YOUR GOAL: From the data below, return the exact lines starting at the line containing "HSE12 gives TiNi4Al5" and ending at the line containing "HSE gives Gd2CuO4", both included, and nothing else.

EXCERPTED DATA section start

First-principles data

GGA-PBEsol gives Fe2Mg2OTe3 in P-4m2 (spin spiral with a rotation angle of 90°) a computed E_g of 0.00 eV.

HISS predicts that YTaGe in P4/nmm has a computed E_g of 0.00 eV.

WC predicts that LaAlOSe2 in P4/nmm has a computed E_g of 1.39 eV.

HSE12 gives TiNi4Al5 in P4/mmm a computed E_g of 0.00 eV.

vdW-DF-cx predicts that Cd3W2N6 in I4/mmm has a computed E_g of 0.00 eV.

HSE gives Ca3Sn2GeF18 in R32 (with the lattice vectors of Sr3Sn2GeF18) a computed E_g of 7.50 eV.

HSE gives Gd2CuO4 in I4/mmm (-1.6% uniaxial strain parallel to [100]) a computed E_g of 0.00 eV. In experiments on unstrained Gd2CuO4 (I4/mmm), the band gap is 1.41 eV (powder, diffuse reflectance).

r²SCAN+D3(BJ) predicts that hexagonal close-packed Ar (pressure: 2 GPa) has a computed E_g of 9.93 eV. In experiments on Ar (fcc, Fm-3m) at ambient pressure, the band gap is 14.2 eV.

GGA-PBEsol predicts that Mg4SSe2Te in R3m has a computed E_g of 1.36 eV.

GGA-PBEsol gives Ag5Au2 in I4/mmm (ε_biax = +2% in the (100) plane, all other strains zero) a computed E_g of 0.00 eV.

r²SCAN gives Fe3Ni5 in R-3m a computed E_g of 0.00 eV.

r²SCAN+rVV10 gives Bi2LaAlO6 in R3 a computed E_g of 3.26 eV.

EXCERPTED DATA section end

SOLVED EXERCISE:
HSE12 gives TiNi4Al5 in P4/mmm a computed E_g of 0.00 eV.

vdW-DF-cx predicts that Cd3W2N6 in I4/mmm has a computed E_g of 0.00 eV.

HSE gives Ca3Sn2GeF18 in R32 (with the lattice vectors of Sr3Sn2GeF18) a computed E_g of 7.50 eV.

HSE gives Gd2CuO4 in I4/mmm (-1.6% uniaxial strain parallel to [100]) a computed E_g of 0.00 eV. In experiments on unstrained Gd2CuO4 (I4/mmm), the band gap is 1.41 eV (powder, diffuse reflectance).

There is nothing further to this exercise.